Published online by Cambridge University Press: 17 February 2023
Pc is the abbreviation for pitch-class. A pitch-class is the set of all enharmonically equivalent notes related by any number of octaves. All C♯s and D♭s form a single pitch-class; all C♮s, B♯s, D♭s form another pc. There are twelve pitch-classes, known informally as “twelve-tones” or the “notes of the chromatic scale.” I often use the term “note” to mean pitch-class in much of this book. Numbers are often used to denote the twelve pcs. 0 = C, 1 = C♯/D♭, 2 = D, 3 = D♯/E♭, 4 = E, 5 = F, 6 = F♯/G♭, 7 = G, 8 = G♯/A♭, 9 = A, 10 = A♯/B♭, and 11 = B. I use the letters A for 10, and B for 11, so A = 10 = A♯/B♭ and B = 11 = B♮.
A row is an ordering of pcs without duplication. This is much more elegant and precise than saying something like “a row is the notes of the chromatic scale placed in any order without repetition, and a row can be played with its notes in any octave register.” I don’t use the (Princetonian) term “set” for row. A set is an unordered collection of elements; a row is ordered.

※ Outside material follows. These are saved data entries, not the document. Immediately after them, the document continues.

Relaxed structures: RbCl

Films of RbCl with (110) faces were cut to different thicknesses. Each has the bulk's composition, and bare surfaces. The in-plane lattice was held at the bulk's, and all atoms relaxed.

The (110) surface of RbCl (Pm-3m), 8.2 Å film, relaxed in PBEsol (VASP):
6
Lattice="3.8876 0 0 0 5.4979 0 0 0 18.4979" pbc="T T F"
Cl 1.944 0 6.519
Rb 0 2.749 6.554
Rb 0 0 9.249
Cl 1.944 2.749 9.249
Rb 0 2.749 11.944
Cl 1.944 0 11.979

The (110) surface of RbCl (Pm-3m), 11.0 Å film, relaxed in PBEsol (VASP) (doubtful):
8
Lattice="3.8876 0 0 0 5.4979 0 0 0 21.2469" pbc="T T F"
Cl 1.944 0 6.519
Rb 0 2.749 6.555
Rb 0 0 9.235
Cl 1.944 2.749 9.242
Cl 1.944 0 12.005
Rb 0 2.749 12.012
Rb 0 0 14.692
Cl 1.944 2.749 14.728

The (110) surface of RbCl (Pm-3m), 13.7 Å film, relaxed in PBEsol (VASP):
10
Lattice="3.8876 0 0 0 5.4979 0 0 0 23.9959" pbc="T T F"
Cl 1.944 0 6.514
Rb 0 2.749 6.55
Rb 0 0 9.233
Cl 1.944 2.749 9.239
Cl 1.944 0 11.998
Rb 0 2.749 11.998
Rb 0 0 14.763
Cl 1.944 2.749 14.756
Rb 0 2.749 17.446
Cl 1.944 0 17.482

The (110) surface of RbCl (Pm-3m), 16.5 Å film, relaxed in PBEsol (VASP):
12
Lattice="3.8876 0 0 0 5.4979 0 0 0 26.7449" pbc="T T F"
Cl 1.944 0 6.512
Rb 0 2.749 6.548
Rb 0 0 9.231
Cl 1.944 2.749 9.238
Cl 1.944 0 11.997
Rb 0 2.749 11.998
Rb 0 0 14.747
Cl 1.944 2.749 14.748
Cl 1.944 0 17.507
Rb 0 2.749 17.514
Rb 0 0 20.197
Cl 1.944 2.749 20.233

The aggregate is the set of all twelve tones in any ordering. A row is an aggregate; a twelve-tone cluster is an aggregate; the combination or succession of a C-major chord, a D-minor chord, a G#-minor chord, and a F#-major chord is an aggregate; and so on.
A set of transformations can be the familiar, classical row operations of transposition, inversion, and retrograde, which in all combinations produce 48 different transformations, but there are other transformations as well.
Row-classes are sets of rows related by a set of transformations. Given a row we call P, the classical transformations of P include P, its inversion (IP), its retrograde (RP), and its retrograde inversion (RIP), along with all the transpositions of these four basic transformations.